This is the first of six hastily drawn ( and I mean at race pace) suggestions for things to do to lift your mood on a blarfg ( technical term) January day. Or even a February one, or March or… The idea being that something you could do is to make soup. A simple soup, but something that would nourish you, keep you warm and stop you craving things you might regret later.
Oh, like chocolate, halva, biscuits, crisps, chips, dips, tortillas, gin, wine, bowls of coco pops – whatever your Achilles heel might be. I’m sure your tastes are more refined than mine, but being a native Glaswegian, you can buy me for a bag of salt and shake.
Anyhoo, it’s only a suggestion, not a command.

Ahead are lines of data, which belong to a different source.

DFT results

According to DFT (r2SCAN), the Zn3PtSr2 (111) surface (space group Fmmm) (remark: on (111), C next to Sr and Zn, H to Pt) has a r2SCAN energy of CH4 fragments coadsorbed on neighboring sites of 0.05 eV.
At the DFT (r2SCAN) level, Fe2Th2Ge2N (space group C2/m) shows a site magnetic moment (max.) of 2.60 μ_B, a μ0M of 0.49 T, a magnitude of the spin polarization at the Fermi level of 51 % and an energy change from FM to the most stable non-FM ordering of 6 meV per magnetic atom.
At the DFT-LDA level, the CaHfB2O6 (2-1-16) surface (space group R-3) shows a surface energy σ of 1.00 J/m^2.
At the DFT (r2SCAN) level, the GaNi9Y2 (100) surface (space group Cmmm) shows a surface energy σ of 2.05 J/m^2.
At the hybrid DFT (HSE06) level, GaInAsP (space group R3m) shows a calculated minimum direct band gap of 0.71 eV.
At the DFT (r2SCAN) level, MnGa35N36 (space group Cm) shows a shear modulus G of 89 GPa and a modulus of elasticity of 231 GPa.
At the DFT (r2SCAN) level, Y5Si4 (space group Cmce) (remark: the magnetic order is undecided) shows a site magnetic moment (max.) of 0.09 μ_B, a μ0M of 0.03 T and a magnitude of the spin polarization at the Fermi level of 45 %.
According to the study of adsorption in HSE06 (starting from r²SCAN's structures), the (001) surface of Sc4N3 (space group C2/m) has an adsorption energy E_ads of H at the HSE06 level of -1.543 eV, an energy of adsorption of CO from the Heyd–Scuseria–Ernzerhof (HSE06) functional of -2.40 eV and a ΔE_ads(H) − ΔE_ads(CO) (HSE06) of 0.86 eV.
At the DFT (r2SCAN) level, CuGe12Si16Sb3 (space group P1) shows a B0 of 79 GPa.
According to DFT (r2SCAN), Hf3Zr3N (space group Fd-3m) has an atomic volume of 19.2 Å^3/atom.
At the BEEF-vdW level, SnPd6Hf (space group P4/mmm) shows an atomic volume of 16.7 Å^3/atom.
At the an optimally tuned hybrid (PBE-based) level, SnZn2SiP4 (space group I-4) shows a tuned fraction of short-range exact exchange of 22.7 % and a spread of the Wannier function used for tuning of 3.23 Å².
At the DFT (PBEsol) level, Hf6N5 (space group C2/m) shows a B0 of 250 GPa.
At the r²SCAN+rVV10 level, CuNi2Y6 (space group P-62m) (remark: with most of the surface rearranged) shows an area-weighted mean surface energy from the Wulff construction of 1.22 J/m^2, a dominant facet family's share of the equilibrium crystal shape (ECS) area of 35 %, a flatness of the minimum-surface-energy crystal shape of 1.05, a particle elongation (Gibbs–Wulff construction) of 1, a Wadell sphericity of the Wulff polyhedron of 0.97 and a nanoparticle formation energy (size 5 nm) of 0.073 eV/atom.
According to DD-r²SCANH with spin-orbit coupling, Al5CuS8 thiospinel has a difference between the lowest direct and fundamental band gaps (E_dir − Eg) in DD-r2SCANH of 0.02 eV.
At the r²SCANh level, Ga2Zn3CdAg2S8 (space group P1) shows a magnetic moment per atom of 0.00 μB/atom.
At the r²SCAN+rVV10 level, Ag2Ba3S4 (space group C2/m) shows a ΔEf of -1.67 eV/atom.
According to DFT (r2SCAN), the CuNiSb2 (10-10) surface (space group P-3m1) has a r2SCAN-calculated hydrogen adsorption energy ΔE_H of 0.001 eV.
According to DFT (r2SCAN), the TiZr2N (10-13) surface (space group P63/mmc) has a surface energy σ of 1.89 J/m^2.
According to DFT (r2SCAN), GaNiV (space group P4mm) has a shear modulus G of 66 GPa and a modulus of elasticity of 175 GPa.
According to DFT (r2SCAN), the CdKAsO4 (210) surface (space group Pnma) has a surface energy σ of 0.62 J/m^2.
At the G₀W₀@r²SCAN, before the exciton level, Ca5Si2N6 (space group C2/c) shows a calculated Eg (G0W0, no excitonic correction) of 3.78 eV.
At the DFT (r2SCAN) level, CaCu5-type Pt5Sr shows an atomic volume of 18.7 Å^3/atom. As measured, Pt5Sr (P6/mmm) has a volume of 18.35 Å³/atom (diffraction).
According to DFT (r2SCAN), Cu2GeSeS2 (space group Cc) has a calculated band-gap energy of 0.31 eV.
According to HSE06+D3, CaBi2S4 (space group R-3m) has a calculated minimum direct band gap of 1.71 eV, a calculated band gap with SOC of 0.95 eV, a volumetric mass density of 5.77 g cm⁻³ and an energy relative to competing phases of 51 meV/atom.
According to r²SCAN+rVV10, the Sn5Te6 (0001) surface (space group R-3m) has a surface energy σ of 0.17 J/m^2.
According to G₀W₀@r²SCAN (with r²SCAN's spin-orbit coupling added), HgBa2I6 (space group P21/c) has a calculated spin-orbit-corrected G0W0 minimum direct gap of 3.17 eV and a calculated difference between the direct and fundamental band gaps (G0W0+SOC) of 0.01 eV.
At the r²SCANh level, GaCd2CuTe4 (space group I-4) shows a calculated minimum direct band gap of 1.30 eV, a calculated band gap with SOC of 1.08 eV, a volumetric mass density of 5.83 g cm⁻³ and an energy relative to competing phases of 13 meV/atom.
At the DFT (r2SCAN) level, the point defect V_Hf^{0} in pyrochlore Hf2Y2O7 (space group Fd-3m) (Hf-rich limit) shows an E_form of 14.99 eV.
According to DFT (r2SCAN), Pt3Sc2Si2 (space group Pbam) has a magnetic moment per atom of 0.00 μB/atom.
At the DFT (r2SCAN) level, LaB2C (space group R-3m) shows an atomic volume of 13.0 Å^3/atom.
According to DFT (r2SCAN), Ru19Na5P12 (space group P-62m) has a B0 of 190 GPa.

First-principles data

We ran HSE06 hybrid DFT on oxygen vacancy near the a-ZrO$_{2}$/a-Al$_{2}$O$_{3}$ interface (4.2 Å from interface 1 in a-ZrO$_{2}$, coordinated by 3 Zr) (remark: one site in one model; a nearby site is lower; a lower state of another sort isn't counted; a lower structure may be missing; this method missed its lab check) and found that its effective correlation energy U (charge +1) is 0.09 eV.

When trimethyl(pyrrolidino)silane adsorbed on 4H-SiC(0001), with one OH on each top Si atom (associative (non-dissociative) adsorption at 1.02 nm⁻²) is calculated with HSE06-D3//r²SCAN+rVV10 (remark: not checked against measurements; an idealized termination), the adsorption energy (negative if bound) is -0.69 eV.

When the gas-phase dissociative ionization e⁻ + SiEt(NMe2)3 → SiEt(NMe2)2 + NMe2⁺ + 2 e⁻ is calculated with r²SCAN-D4//ωB97X-D3(BJ) (remark: not checked against measurements; a ground state's spin is unsure; the ion is taken intact, though it has a lower isomer), the thermochemical threshold energy at 0 K is 12.37 eV.

When the etch step *AlF2 + *O + HF(g) + H2O(g) → *AlF2-F + *O-H + H2O(g) (HF splitting its H-F bond over AlF2 and O, with H2O as the proton's relay) on a-Al$_{2}$O$_{3}$ with a surface fluorine concentration of 7.2 at./nm² (Al site, starting bond distances to F/F/O/O = 1.65/1.72/1.79/1.82 Å, 1.11 nm² cell) is calculated with r²SCAN+rVV10 (remark: not checked against measurements; a higher saddle may lie on the way; one patch of a glass that a learned potential made; one site of one small amorphous model; other bonds change too; the barrier may be largely the molecule's release from another site; the saddle covers only a later part of the step; the saddle covers only part of the step; the surface is metastable, as it has a lower form), the reverse barrier (from an intermediate) is 0.51 eV.

When CaPt$_{5}$ (space group No. 191) (r2SCAN-relaxed structure) is calculated with HSE06 hybrid DFT, the mean Fermi velocity is 7.49 ×10⁵ m/s.

When the point defect Ti$_{Si}$ in beta-Si$_{3}$N$_{4}$ (total spin moment of 0 μB in the 0 charge state and 1 μB in the -1 charge state) is calculated with HISS (remark: such values missed their lab check), the relaxation energy (charge 0, from the geometry of charge -1) is 0.85 eV, the Huang Rhys factor (charge 0, from the geometry of charge -1) is 10, the effective phonon energy (charge 0, along the 0/-1 configuration coordinate) is 77 meV, the relaxation energy (charge -1, from the geometry of charge 0) is 0.85 eV, the Huang Rhys factor (charge -1, from the geometry of charge 0) is 10 and the effective phonon energy (charge -1, along the 0/-1 configuration coordinate) is 73 meV.

When a C atom (bonded to 3 H and C) of intact adsorbed HNEtMe on bare NiAl(110) surface (surface concentration Γ = 1.08 nm⁻²) is calculated with r²SCAN on r²SCAN+rVV10 geometries, the Bader charge of C (ground state) is 0.01 e.

When a C atom (in C2H5; bonded to 2 H and C, and to 2 Ru of the surface) of the adsorbed product of the step ZnEt2 → ZnEt* + Et* on Ru(0001) slab with an ordered (2×2) overlayer of O adatoms in threefold hcp positions (¼ monolayer) (surface concentration Γ = 0.99 nm⁻²) is calculated with RPBE ΔSCF on r²SCAN+rVV10 geometries (remark: its lab check passed, but had no case like this; the product may have lower forms), the core-level C 1s binding energy (from the Fermi level, calibrated to one measured line) is 283.86 eV.

We ran transition-state theory on rev-vdW-DF2//r²SCAN+rVV10 on the reaction [C2H3O2]* + HfCp(OMe)3 → OMe* + [C2H3O2]Hf(C5H5)(OMe)2 (HfCp(OMe)3 = (cyclopentadienyl)trimethoxohafnium) at a full inhibitor layer of acetic acid (bound by AcOH + OH* → C2H3O2* + H2O; 3.4 per nm²), less one molecule per cell, on amorphous SiO2 with 4.1 OH per nm² (1.45 nm² cell, gas at 10 Pa) (remark: not checked against measurements; one patch of a glass that a learned potential made; the slab has a lower form; with estimated vibrations) and found that its log10 of the net rate per site in s⁻¹, ignoring competing reactions (150 °C) is -7.7, its log10 of the net rate per site in s⁻¹, ignoring competing reactions (250 °C) is -7.2 and its log10 of the net rate per site in s⁻¹, ignoring competing reactions (350 °C) is -6.8.

When the gas-phase dissociative electron attachment e⁻ + Mo(MeCp)(NO) → Mo(MeCp) + NO⁻ is calculated with ωB97M-V//ωB97X-D3(BJ) (remark: not checked against measurements; a ground state's spin is unsure), the thermochemical threshold energy at 0 K is 3.11 eV.

We ran ωB97X-D3(BJ) on gaseous In(iPr)2⁺ (singlet, cation of: diisopropylindium) and found that its Hirshfeld charge on the In atom is 0.83 e and its Hirshfeld charge on each isopropyl ligand is 0.09 e.

When gaseous SnCl3(OSiMe3) (name: trichloro(trimethylsiloxo)tin) is calculated with binary-encounter-Bethe (BEB) theory on Hartree-Fock orbitals with an ωB97M-V threshold (remark: not checked against measurements), the electron-impact ionization rate coefficient (Maxwellian electrons, kT = 2 eV) is 2.8e-16 m³/s, the electron-impact ionization rate coefficient (Maxwellian electrons, kT = 3 eV) is 3.1e-15 m³/s, the electron-impact ionization rate coefficient (Maxwellian electrons, kT = 5 eV) is 2.5e-14 m³/s and the electron-impact ionization rate coefficient (Maxwellian electrons, kT = 10 eV) is 1.5e-13 m³/s.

The cooker in the picture above looks exactly like the one I used to use way back when I was a new and very depressed graduate. Every time I turned it on to grill something or make toast, the most appalling stench filled my kitchen. Stomach-turning, vile and clingy, it was a mystery pong that eventually went away. Along with any appetite I may have had for toast or grilled things.
Brace yourself people. You may want to skip to the next paragraph. Several months down the line, the grill packed in completely, and lacking the funds to get an electrician out to look at my ailing cooker, I called in a favour from a friend. He produced a formidable set of screwdrivers and prised the back off the cooker and burst out laughing. God knows why. Crucified across the live electric wires at the back of the grill were the desiccated remains of a large mouse. Ewwww. Heaven knows why I’m enshrining that particular cooker in this particular drawing, but I imagine because it relates to that time when my first episode of depression descended.
Soup, though. It’s cheap. It’s good. There are probably a gazillion recipes out there for all manner of soups but I’d recommend anything by A Girl Called Jack who is Jack Monroe and tweets as @MxJackMonroe . She is currently one of the most accomplished practitioners of the art of cooking on a shoestring. She knows all there is to know about the horrors of heat or eat. And food banks. She has a ton of recipes for good, supercheap, easy food ; food to make you feel human; food to remind you that life is worth living.
Of course, you know this already. It’s that old saw. ‘Get outside’. It’s true though. The Ancients said ‘Solvitur ambulandum’ which roughly means ‘it is solved by walking’. It’s not the cure to depression, but it’s part of a package of coping strategies. And if you walk far enough, you’ll have a good appetite for your soup when you return.
I’m feeling a lot better than I did yesterday, mainly because I took my own advice and went outdoors rather than squeezing in another two hours of tippy-tapping on a computer. Our dog got utterly filthy, the path was slippery, sticky and awash in mud and on the way back, we met a young lad out walking two Jack Russells in the most pristine pair of white trainers I’ve ever seen. I had to ask him. He looked down at his feet and laughed. ‘I don’t know,’ he said, ‘It’s a miracle.’
Lovely. The little miracle of the dog walkers. Out of such things a life is made.